8:32pm: Good golly, I am dragging ass tired. My eyes are burning. Do those detox too?
10:29pm: Oh, there goes the stomach growling again…Did my body not store foods that I ate all the days of my life?
12:04am: In a computer training class. Boy, it’s hard to focus! and how dare a coworker sit two seats over from me eating cookies. Never did I know the crinkling of the cookie bag would make me cringe.
12:36am: Almost time for bottle #4… maybe I am not as hungry?
1:20am: Maybe I am okay?
4am: Bottle #5 and I feel alright. Headache maybe coming on but not as fatigued and while focus is still off, I feel alright. A little gassy, but nothing bad.

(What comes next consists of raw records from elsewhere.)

P-doped silica glass (PSG, atomic P/Si = 1/8, Si32P4O74 supercell); reaction Si-O + HBr → Si-Br + H-O of one molecule with one Si-O bond, one scissile bond of 1.63 Å selected for a low-lying transition state, with 4 O around the target Si and 2 Si around the leaving O, whose other bond is at 127° to it; r²SCAN+rVV10; "the glass is a bond-switching model; rough, as the saddle's unstable mode wasn't resolved"; zero-point vibrational energy (ZPVE) correction to the saddle-point energy relative to the free molecule and the gas-free glass 0.07 eV
non-crystalline SiCN hydrogenated to 21 at.% H (cell formula Si46N32C26H28); reaction Si-H + H2O → Si-OH + H2 of one molecule with one Si-H bond, one representative 1.46 Å bond, attacked Si coordinated by 1 H and 3 N, leaving H by 1 Si; r²SCAN+rVV10; "the glass is a bond-switching model; this glass's gap and easiest reactions may be those of defects"; "zero-point vibrational energy (ZPVE) correction to the saddle-point energy relative to the free molecule and the gas-free glass -0.03 eV; ZPE correction to the reaction energy (relative to the free gas and the empty glass, by-product removed to the gas phase) -0.15 eV"
hydrogenated a-SiC containing 42 atom % H (Si40C44H60 supercell); reaction Si-Si + HF → Si-F + H-Si of one molecule with one Si-Si bond, one 2.47 Å bond screened for low saddle-point energy, nearest neighbours 3 C plus 1 Si for the attacked Si and 3 C plus 1 Si for the leaving Si, whose remaining bonds lie 101°, 110° and 119° from this one; r²SCAN+rVV10; "the glass is a bond-switching model; other bonds change too"; zero-point vibrational energy (ZPVE) correction to the saddle-point energy relative to the free molecule and the gas-free glass -0.06 eV
amorphous ZrSiO4; reaction Zr-O + H2O → Zr-OH + H-O of one molecule with one Zr-O bond, at one 2.23 Å bond picked as typical, with the attacked Zr bonded to 7 O, and the leaving O to 4 Zr at angles of 97°, 109° and 140° to the bond; r²SCAN+rVV10; "a learned potential made the glass; other bonds change too; rough, as the saddle's unstable mode wasn't resolved; the attacked bond doesn't fully break"; zero-point vibrational energy (ZPVE) correction to the saddle-point energy relative to the free molecule and the gas-free glass 0.06 eV
SiO2 in the amorphous state; reaction Si-O + HF → Si-F + H-O of one molecule with one Si-O bond, one scissile bond of 1.62 Å selected for a low-lying transition state, with 4 O around the target Si and 2 Si around the leaving O, whose other bond is at 128° to it; r²SCAN+rVV10; "a learned potential made the glass; the highest of 2 saddles"; zero-point vibrational energy (ZPVE) correction to the saddle-point energy relative to the free molecule and the gas-free glass -0.01 eV
borophosphosilicate glass with three B and two P to 14 Si (modelled as Si28B6P4O75); reaction B-O + HF → B-F + H-O of one molecule with one B-O bond, at one 1.35 Å bond picked as typical, with the attacked B bonded to 3 O, and the leaving O to 1 B and 1 Si at an angle of 142° to the bond; r²SCAN+rVV10; "the glass is a bond-switching model; the highest of 2 saddles"; zero-point vibrational energy (ZPVE) correction to the saddle-point energy relative to the free molecule and the gas-free glass -0.02 eV
organosilicate glass (SiCOH) with 25% of its bridges as Si-CH2-Si (Si32C16O48H32 model); reaction Si-O + H2O → Si-OH + H-O of one molecule with one Si-O bond, one bond chosen as representative, 1.63 Å long, coordination 2 O + 2 C at the attacked Si and 2 Si at the leaving O, angle at that O 145°; r²SCAN+rVV10; "the glass is a bond-switching model; rough, as the saddle's unstable mode wasn't resolved"; zero-point vibrational energy (ZPVE) correction to the saddle-point energy relative to the free molecule and the gas-free glass 0.07 eV
otherwise hydrogen-terminated 4H-SiC(000-1) surface with steps one bilayer high; reaction SiH3CH3(g) → SiH2CH3* + H* (dissociative adsorption) at two neighbouring atoms of a step's edge (bare Si and bare Si), surface supercell of 2.62 nm²; r²SCAN+rVV10; "a structure isn't fully relaxed; its electronic state is in doubt"; "ZPE correction to the transition state energy, referenced to the separated reactants -0.01 eV; ΔE_ZPE of adsorption, prior to reaction 0.02 eV; zero-point vibrational contribution to the energy of reaction, with the separated reactants as the zero of energy and the product as the final state 0.09 eV"
β-Si3N4(0001) bearing 6.0 NH2 groups and 6.0 NH groups per nm²; reaction N-H* + HfBr4 → N-HfBr3* + HBr (first ligand exchange), surface supercell of 1.50 nm²; r²SCAN+rVV10; -; "ZPE correction to the transition state energy, referenced to the separated reactants 0.00 eV; ZPE correction to the reaction energy, separated reactants → separated products -0.17 eV"
porous OSG low-k dielectric (SiCOH) with Si:CH3 = 3:2 (represented by Si27C18O45H54); reaction Si-O + HCl → Si-Cl + H-O of one molecule with one Si-O bond, attack on Si bonded to 3 O and 1 C, cleaving one 1.64 Å bond to O that bridges 2 Si at 133°, site chosen for low TS energy; r²SCAN+rVV10; "the glass is a bond-switching model; rough, as the saddle's unstable mode wasn't resolved; a higher saddle may lie on the way"; zero-point vibrational energy (ZPVE) correction to the saddle-point energy relative to the free molecule and the gas-free glass 0.11 eV
Hf2Si2O5N2 in the amorphous state; reaction Hf-N + NH3 → Hf-NH2 + H-N of one molecule with one Hf-N bond, for a single site chosen for its low-energy transition state, bond length 2.06 Å, the Hf under attack bound to 3 O and 2 N and the departing N to 4 Hf, Hf–N–Hf angles to the bond 94°, 103° and 136°; r²SCAN+rVV10; "a learned potential made the glass; other bonds change too; the attacked bond doesn't fully break"; "zero-point vibrational energy (ZPVE) correction to the saddle-point energy relative to the free molecule and the gas-free glass -0.03 eV; reaction-energy zero-point correction ΔZPE (free gas and pristine glass as reference) 0.08 eV"
GeO2 in the amorphous state; reaction Ge-O + HF → Ge-F + H-O of one molecule with one Ge-O bond, one scissile bond of 1.73 Å selected for a low-lying transition state, with 4 O around the target Ge and 2 Ge around the leaving O, whose other bond is at 130° to it; r²SCAN+rVV10; "a learned potential made the glass; other bonds change too; rough, as the saddle's unstable mode wasn't resolved; the attacked bond doesn't fully break"; zero-point vibrational energy (ZPVE) correction to the saddle-point energy relative to the free molecule and the gas-free glass 0.02 eV
InGaZnO4 in the amorphous state; reaction Zn-O + H2O → Zn-OH + H-O of one molecule with one Zn-O bond, for a single typical 1.89 Å bond, target Zn 4-fold coordinated by O, leaving O attached to 2 Ga and 1 Zn at 114° and 128° to the bond; r²SCAN+rVV10; "a learned potential made the glass; other bonds change too; the attacked bond doesn't fully break"; "zero-point vibrational energy (ZPVE) correction to the saddle-point energy relative to the free molecule and the gas-free glass 0.08 eV; reaction-energy zero-point correction ΔZPE (free gas and pristine glass as reference) 0.09 eV"
amorphous SiO2 with one OH group per six Si atoms (Si36O75H6 model); reaction Si-O + NH3 → Si-NH2 + H-O of one molecule with one Si-O bond, one scissile bond of 1.63 Å selected for a low-lying transition state, with 4 O around the target Si and 2 Si around the leaving O, whose other bond is at 138° to it; r²SCAN+rVV10; "the glass is a bond-switching model; rough, as the saddle's unstable mode wasn't resolved"; zero-point vibrational energy (ZPVE) correction to the saddle-point energy relative to the free molecule and the gas-free glass 0.04 eV
Y2Si2O7 in the amorphous state; reaction Y-O + H2O → Y-OH + H-O of one molecule with one Y-O bond, for a single typical 2.31 Å bond, target Y 7-fold coordinated by O, leaving O attached to 1 Si and 2 Y at 87° and 127° to the bond; r²SCAN+rVV10; "a learned potential made the glass; other bonds change too; the highest of 2 saddles; the H passes by way of another atom; rough, as the saddle's unstable mode wasn't resolved; the attacked bond doesn't fully break"; zero-point vibrational energy (ZPVE) correction to the saddle-point energy relative to the free molecule and the gas-free glass 0.09 eV
amorphous SiBCN with 8% H (modelled as Si28B24N54C8H10); reaction Si-N + H2 → Si-H + H-N of one molecule with one Si-N bond, at one 1.74 Å bond picked as typical, with the attacked Si bonded to 4 N, and the leaving N to 1 B and 2 Si at angles of 116° and 121° to the bond; r²SCAN+rVV10; "the glass is a bond-switching model; other bonds change too; this glass's gap and easiest reactions may be those of defects; the attacked bond doesn't fully break"; "zero-point vibrational energy (ZPVE) correction to the saddle-point energy relative to the free molecule and the gas-free glass 0.14 eV; reaction-energy zero-point correction ΔZPE (free gas and pristine glass as reference) 0.28 eV"
LaAlO3 in the amorphous state; reaction La-O + NH3 → La-NH2 + H-O of one molecule with one La-O bond, for cleavage of one typical La–O bond of length 2.59 Å, La center bound to 7 O, departing O bound to 1 Al and 3 La, angles at O of 92°, 99° and 102° to the bond; r²SCAN+rVV10; "a learned potential made the glass; other bonds change too; a higher saddle may lie on the way"; zero-point vibrational energy (ZPVE) correction to the saddle-point energy relative to the free molecule and the gas-free glass 0.02 eV
bare tetragonal SrTiO3(001), SrO-ended; etch step PF3(g) → F (on 3 Sr and 1 Ti) + PF2 (on 1 O and 2 Sr) (PF3 breaking its P-F bond), 1.21 nm² cell; r²SCAN+rVV10; "the saddle covers only a later part of the step; the saddle may be that of another motion"; ZPE correction to the transition-state energy (vs. separated reactants) 0.02 eV
Na2Si2O5 in the amorphous state; reaction Si-O + H2O → Si-OH + H-O of one molecule with one Si-O bond, Si–O scission at a site chosen as representative, 1.58 Å bond, target Si bound to 4 O, leaving-group O shared by 1 Si and 3 Na at 92°, 108° and 132° to the cleaved bond; r²SCAN+rVV10; "a learned potential made the glass; other bonds change too; the attacked bond doesn't fully break"; "zero-point vibrational energy (ZPVE) correction to the saddle-point energy relative to the free molecule and the gas-free glass 0.00 eV; reaction-energy zero-point correction ΔZPE (free gas and pristine glass as reference) 0.15 eV"
amorphous Al2O3; reaction Al-O + CH3OH → Al-OCH3 + H-O of one molecule with one Al-O bond, at one 2.08 Å bond picked for a low transition state, with the attacked Al bonded to 5 O, and the leaving O to 3 Al at angles of 88° and 125° to the bond; r²SCAN+rVV10; "a learned potential made the glass; other bonds change too; rough, as the saddle's unstable mode wasn't resolved; the attacked bond doesn't fully break; a higher saddle may lie on the way"; zero-point vibrational energy (ZPVE) correction to the saddle-point energy relative to the free molecule and the gas-free glass 0.06 eV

Does this mean that the hunger part is over? Or will it start all over when I wake up for work today for day #2 start?
All I know is I am determined to adopt a healthy lifestyle not the lifestyle I can fool myself is healthy. I can’t wait to eat a piece of chicken again. Even plain! Or a salad. Yum.
This has changed my perspective on food for sure.
Today had some serious up and downs. I hope the next three aren’t as roller coaster, but if this is the worst, I guess it isn’t horrible.
Thank goodness I purged carbs for the most part long before today.
While this does not seem normal to me, I am thinking I got through day #1 okay.